Phase-Engineered In2Se3 Ferroelectric P-N Junctions in Phototransistors for Ultra-Low Power and Multiscale Reservoir Computing

Abstract

Two-dimensional (2D) ferroelectric field-effect transistors (Fe-FETs) based on p–n junctions are the basic units of future neuromorphic hardware. The In₂Se₃ semiconductor with ferroelectric, photoelectric, and phase transition properties possesses great application potential for in-sensor computing, but its ferroelectric p–n junction (FePNJ) is not well investigated. Here, we present an optoelectronic synapse made of uniformly full-coverage α-In₂Se₃/WSe₂ FePNJ, achieving ultralow-power classification recognition and multiscale signal processing.
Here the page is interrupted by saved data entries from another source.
Calculated properties

| Crystal | Space group | Case | Theory | Remark | Axial ⁹¹Zr hyperfine coupling b (A∥ = a + 2b) [MHz] |
|---|---|---|---|---|---|
| monoclinic zirconium(IV) oxide | P2_1/c | F_O-H_i associate, charge +1, spin 1/2, on the O site with 3 Zr at a mean 2.09 Å, about C1 symmetry, nucleus: Zr with 6 O at 2.11 to 2.21 Å and 1 F at 2.23 Å, with the most spin | r2SCAN on HSE06 geometries | hardly checked against measurements for such a metal; this charge is never the stable one; the orbital term is left out, and may be large; the isotropic part lacks core polarization; in a test radical the isotropic part was over 25% off the all-electron value | -11.1 |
First-principles data

According to DFT (r2SCAN), La6Y5ScO18 (space group P21/c) has a shear modulus of elasticity of 67 GPa and a modulus of elasticity of 174 GPa.
According to DFT (PBEsol), intermetallic NiPb2 (space group P42/mnm, No. 136) has a mass density of 11.01 g/cm^3, an energy relative to the most stable decomposition products of 102 meV/atom and a N(EF) of 0.52 per eV per atom.
At the r2SCAN+rVV10, from the Fermi surface level, TiWO4 (space group C2/m) shows a ⟨ωp⟩ of 1.75 eV.
According to r2SCAN, harmonic, HgCd3As2I3 (space group Pa-3) (element: Hg) has a softest optical mode frequency at the Γ point (r2SCAN, negative for an unstable mode) of 4 cm-1, a highest zone-centre mode frequency from r²SCAN, neglecting LO–TO splitting of 263 cm-1, a lowest cell-doubling phonon frequency (r2SCAN, negative if imaginary) of 15 cm-1, a softest unstable phonon frequency calculated with the r2SCAN functional (negative, or 0 if there is none) of 0 cm-1, a highest phonon frequency calculated with r2SCAN of 263 cm-1 and a centre of gravity of the r²SCAN vibrational density of states of 95 cm-1.
At the hybrid DFT (HSE06) level, Zn3TiGe2N6 (space group Pna21, No. 33) shows a volume of 11.6 Å3/atom.
At the hybrid DFT (HSE06) level, In2SiSe (space group I-42d, No. 122) shows an E_f of -0.23 eV atom⁻¹.
At the DFT (r2SCAN) level, Ir2OsTe6 (iridium osmium telluride) (space group Pnma, No. 62) shows a B0 of 106 GPa.
At the r2SCAN, quasi-harmonic to first order level, Mg2SiO4 (space group R-3, No. 148) shows a direction-averaged linear expansion coefficient αL(300 K) computed with the r2SCAN functional of 1.1 ×10⁻⁶ K⁻¹, a mean linear CTE (300–1000 K, r2SCAN) of 2.8 ×10⁻⁶ K⁻¹, a r2SCAN-calculated mean Grüneisen constant at 300 K of 0.16 and a r2SCAN thermal pressure coefficient at 300 K of 0.36 MPa/K. When Mg2SiO4 (Pnma) is measured, the linear thermal expansion coefficient is 11 10⁻⁶/K (298 to 1273 K) and the Grüneisen parameter is 1.18.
Simulation summary

Crystal & Symmetry & Method & Lowest optical phonon at the zone centre (negative if imaginary) [cm⁻¹] \\
\hline
NbTaTiO$_{6}$ & C2/m, monoclinic & SevenNet-0 (machine-learned potential) & 33.27 \\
Simulation summary

Formula	System	Functional	Remark	sum of the net atomic Bader charges over the adsorbate [e]	Vacuum level shift upon adsorption [eV]
AlMe2Cl adsorbed on bare amorphous InGaZnO4	molecular adsorption, coverage 0.86 nm⁻²	r2SCAN+rVV10	one small patch, and a learned potential made the glass; at best metastable, as a reacted form is lower in r2SCAN+rVV10	0.15	-0.15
Computed values

NaInSeS in R3m by HSE06 -> calculated minimum direct band gap 2.26 eV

First-principles data

Compound & Method & Result \\
\hline
O/Rh(111) adsorption system & HSE06 (VASP, free layers: 2, layers: 4) & O adsorption energy at 1/4 ML coverage -2.04 eV; adsorption energy E_ads of the O added between 1/4 and 1/2 ML -1.60 eV; adsorption-induced work-function shift ΔΦ at θ = 1/4 ML 1.08 eV \\
oxygen on Al(111) at -2% strain & r2SCAN (our DFT code, free layers: 2, k points: 12, layers: 7) & O adsorption energy at 1/4 ML coverage -4.50 eV; adsorption energy E_ads of the O added between 1/4 and 1/2 ML -4.84 eV; adsorption-induced work-function shift ΔΦ at θ = 1/4 ML 0.011 eV; perpendicular O vibrational frequency at 1/4 ML 417 cm^-1 \\
O adsorbed on monolayer Fe on W(110) & PET-MAD (a learned potential) & O adsorption energy at 1/4 ML coverage -4.69 eV; adsorption energy E_ads of the O added between 1/4 and 1/2 ML -4.18 eV; ΔE_ads(O, 1/2 → 1 ML) -3.74 eV; perpendicular O vibrational frequency at 1/4 ML 500 cm^-1 \\
oxygen on Pt(111) at +5% strain & the mean of r2SCAN and BEEF-vdW & O adsorption energy at 1/4 ML coverage -1.48 eV; adsorption energy E_ads of the O added between 1/4 and 1/2 ML -1.10 eV; ΔE_ads(O, 1/2 → 1 ML) -0.145 eV; adsorption-induced work-function shift ΔΦ at θ = 1/4 ML 0.15 eV; E(swapped) − E(unswapped) for the top two layers under oxygen 0.00 eV atom⁻¹ \\
O adsorbed on monolayer Os on Pt(111) under +8.3% strain & PET-MAD (a learned potential) & O adsorption energy at 1/4 ML coverage -5.62 eV; adsorption energy E_ads of the O added between 1/4 and 1/2 ML -4.05 eV; ΔE_ads(O, 1/2 → 1 ML) -2.32 eV; perpendicular O vibrational frequency at 1/4 ML 381 cm^-1 \\
O/Tc(0001) at -3% strain & HSE06 (VASP) & O adsorption energy at 1/4 ML coverage -3.45 eV; adsorption energy E_ads of the O added between 1/4 and 1/2 ML -3.20 eV; adsorption-induced work-function shift ΔΦ at θ = 1/4 ML 0.33 eV \\
O adsorbed on monolayer Ti on W(110) & HSE06 (our DFT code) & O adsorption energy at 1/4 ML coverage -6.28 eV; adsorption-induced work-function shift ΔΦ at θ = 1/4 ML -0.22 eV \\
O adsorbed on monolayer Be on Co(0001) & PET-MAD (a learned potential) & O adsorption energy at 1/4 ML coverage -5.50 eV; adsorption energy E_ads of the O added between 1/4 and 1/2 ML -5.58 eV; ΔE_ads(O, 1/2 → 1 ML) -4.75 eV; perpendicular O vibrational frequency at 1/4 ML 497 cm^-1 \\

[r2SCAN, averaged at 300 K] Li2TlO(OH) (space group Amm2): average hole effective mass = 0.95 mₑ
[r2SCAN+U+rVV10, averaged at 300 K] VBr2 (space group P-3m1): average hole effective mass = 5.30 mₑ
[r2SCAN+U+rVV10, averaged at 300 K] calcite-type CrBO3: average hole effective mass = 3.01 mₑ
[r2SCAN, averaged at 300 K] Bi2InSe4I (space group R3m): average hole effective mass = 1.87 mₑ
[r2SCAN+rVV10, averaged at 300 K] InGaS3 (space group R3m): average hole effective mass = 1.68 mₑ
[r2SCAN+rVV10, averaged at 300 K] LiMnSb (space group P4/nmm): average hole effective mass = 0.87 mₑ
[r2SCAN+rVV10, averaged at 300 K] ThRhBi (space group F-43m): average hole effective mass = 0.34 mₑ
[r2SCAN+rVV10, averaged at 300 K] Cs2GaSbCl6 (space group Fm-3m): average hole effective mass = 0.07 mₑ
[r2SCAN, averaged at 300 K] KYS2 (space group R-3m): average hole effective mass = 0.91 mₑ
[r2SCAN, averaged at 300 K] CaTiN2 (space group P4/nmm): average hole effective mass = 0.58 mₑ
[r2SCAN, averaged at 300 K] B2SeS (space group R-3m): average hole effective mass = 0.71 mₑ
[r2SCAN, averaged at 300 K] thortveitite-type Mg2As2O7 (space group C2/m): average hole effective mass = 2.27 mₑ
[r2SCAN+rVV10, averaged at 300 K] Tl3AsS3 (space group R3m): average hole effective mass = 0.71 mₑ
[r2SCAN+D3, averaged at 300 K] SbBr3 (space group P63): average hole effective mass = 3.676 mₑ
[r2SCAN+D4, averaged at 300 K] CuHgSCl (space group Pmc2_1): average hole effective mass = 1.19 mₑ
[r2SCAN, averaged at 300 K] Zn3SeS2 (space group Pmn2_1): average hole effective mass = 0.53 mₑ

DFT results

According to PBEsol, La3NiCu3 (C2/m, No. 12) has a θD from elastic constants of 188.9 K.

According to PBEsol, Ru3CuAl8 (Immm, No. 71) has a θD from elastic constants of 515.6 K.

At the PET-OMAD-S+D3(BJ) (machine-learned potential) level, In2Al2AsSb3 (P1, No. 1) shows a θD from elastic constants of 230.8 K.

According to PBEsol, Ta5Sn (Cmmm, No. 65) has a θD from elastic constants of 263.6 K.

First-principles data

When the initial uptake of tricarbonyl(trimethylenemethane)ruthenium after the inhibitor ethanol (100 Pa; a full layer wherever it stays) on Cu2O(100) with 5.6 bridging OH per nm² (a model of copper's native oxide) versus amorphous SiO2 with 4.1 OH per nm² (precursor at 10 Pa) is calculated with transition-state theory on HSE06-D3(BJ)//r2SCAN+rVV10 (no better than guessing on published processes) (remark: r2SCAN+rVV10 missed its lab check on sticking probabilities; first steps on ideal surfaces, not a film's selectivity; one patch of a glass that a learned potential made; the limits are for a further step that takes 1 s or no time; the reference surface relaxed to a lower form; the slab has a lower form; this approach missed its lab check on selectivity; uptake on oxidised Cu may be too low), the lower limit of log10(uptake rate on oxidized Cu / uptake rate on SiO₂) at 250 °C is -37.5, the lower limit of log10(uptake rate on oxidized Cu / uptake rate on SiO₂) at 350 °C is -31.3, the upper bound of the log10 uptake-rate ratio of oxidised Cu to SiO₂ at 250 °C is -35.2 and the upper bound of the log10 uptake-rate ratio of oxidised Cu to SiO₂ at 350 °C is -27.4.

In3Al2P5 (I-4m2), +2% biaxial strain in the (001) plane, other dimensions held / HISS / calculated band gap: 2.30 eV [observed: In3Al2P5 (alloy, P63mc): band gap = 2.23 eV (nanostructure, 300 K, photoluminescence)]
CaRh₂O₆ (P3̄1m) / MACE-MPA-0 (machine-learned potential) / lowest optical phonon at the zone centre (negative if imaginary): 127.6 cm⁻¹
RbCsS (P4/nmm) / rSCAN / calculated smallest direct gap: 2.275 eV
SnGeO₄ (I4̄m2) / DSH / calculated band gap: 4.40 eV
RbMgAgTe2 (I-4m2) / r2SCAN (remark: without LO-TO splitting) / highest zone-center phonon: 251 cm-1
NiZnTe (F4̄3m) / r2SCAN / volume: 17.6 Å³/atom
Sc₂Ni₂GeSi (P6̄m2) / PBEsol+U (remark: doubtful) / density of states within about 0.2 eV of the Fermi level: 0.469 states/eV per atom
KIn₂Cu₃P₂ (R3̄m) / PBEsol / lowest optical phonon at the zone centre (negative if imaginary): 41.84 cm⁻¹
Co₂NbSi₂ (I4/mmm) / HISS+SOC / density of states within about 0.2 eV of the Fermi level: 0.304 states/eV per atom
Zn3WN4 (I-42m), -2% biaxial strain in the (100) plane / r2SCAN / energy relative to the unstrained cell: 6.438 meV/atom / mean in-plane stress, positive in tension: -4.228 GPa
K₆Cd₃O (C2/m) / HSE06 / volume: 40.6 Å³/atom
stannite Cu₂HgSiTe₄ (I4̄2m) / PBEsol (remark: doubtful: the gap is so narrow that the bands may be crossed or inverted) / calculated band gap: 0.05 eV
In3Te4 (R-3m), +0.75% uniaxial strain along [1-100] / r2SCAN+D3(BJ) / volume: 31.1 Å³/atom
Nb₅V (Cmmm) / PBEsol (remark: without LO-TO splitting) / highest zone-center phonon: 232 cm-1
Na₂N₂C₂SO (Pm) / MACE-MPA-0+D3(BJ) (machine-learned potential) / volume: 17.8 Å³/atom
TaWS₂Se₂ (P3m1), biaxial ε_∥ = +3%, (0001) plane / HSE06+D3(BJ) / volume: 19.6 Å³/atom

Using chemical vapor deposition (CVD), we can obtain β′-In₂Se₃/WSe₂ subferroelectric p–n junctions by direct growth on SiO₂/Si substrate and α-In₂Se₃/WSe₂ FePNJ by phase transition. Modulated by the synergistic effect of the polarization electric field and the built-in electric field, the FePNJ exhibits significantly enhanced and highly tunable synaptic effects (memory retention >2500 s and >8 multilevel current states under single optical/electrical pulses), along with power consumption down to atto-joule levels. Utilizing these photoelectric properties, we constructed an all-ferroelectric in-sensor reservoir computing system, comprising both reservoir and readout networks, achieving ultralow-power handwritten digit recognition. We also created a multiscale reservoir computing system through the gate-voltage-modulated relaxation time scale of the FePNJ, which can efficiently detect motions in the 1 to 100 km h^–1 speed range.